- _What to work on_:
[A] Using the article on the Mental Health Awareness Fair, answer these questions.
(i) On which day of the week was the fair held?
(ii) How many students does the campus have?
(iii) What position does Maninder Basra hold on the campus?
[B] List the three reasons that Basra names in the article on the Mental Health Awareness Fair, in the sentence that begins "Kids come to us for a variety of reasons".

- _Given text_:
╔══

Central Valley High School students were busy checking out the booths at Friday’s Mental Health Awareness Fair during the lunch hour.

A handful of agencies set up booths on the campus of 2,400 students to hand out information along with fun activities like games, prizes and free products.

The mental health of students has been of particular concern for professionals in the school system for a myriad of reasons, especially due to social media pressures. Ceres Unified School District has the resources in place to help combat problems students encounter before they worsen.

According to Maninder Basra, a Student Support Specialist on the campus, the district is always striving to let students know where they can get help to preserve their mental health.

“Kids come to us for a variety of reasons – breakups, things happening at home, some because they don’t feel motivated at school,” said Basra. “It’s a scary time for a lot of kids. And right now, too, is just with everything going on, just with the economy, and jobs aren’t easy to get as they were just a few years ago. I feel like a lot of kids don’t want to go in the military because they’re afraid of a war.”

╚══

- _Extracted information_:
╔══

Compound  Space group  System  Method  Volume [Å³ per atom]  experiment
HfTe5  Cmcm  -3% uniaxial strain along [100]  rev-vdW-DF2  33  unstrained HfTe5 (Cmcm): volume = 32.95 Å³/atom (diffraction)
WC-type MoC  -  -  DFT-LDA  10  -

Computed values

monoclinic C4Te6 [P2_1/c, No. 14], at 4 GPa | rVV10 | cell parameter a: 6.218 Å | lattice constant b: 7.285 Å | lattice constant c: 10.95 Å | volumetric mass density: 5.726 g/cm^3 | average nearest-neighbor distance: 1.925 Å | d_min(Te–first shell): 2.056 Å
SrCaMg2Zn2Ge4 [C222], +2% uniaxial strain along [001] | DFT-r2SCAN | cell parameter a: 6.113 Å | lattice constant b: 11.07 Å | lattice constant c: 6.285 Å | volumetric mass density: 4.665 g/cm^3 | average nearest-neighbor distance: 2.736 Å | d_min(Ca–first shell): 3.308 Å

╚══

- _Responses for each task_:
[A]
(i) The fair was held on Friday.
(ii) The campus has 2,400 students.
(iii) Maninder Basra is a Student Support Specialist.

[B]
- Breakups
- Things happening at home
- Not feeling motivated at school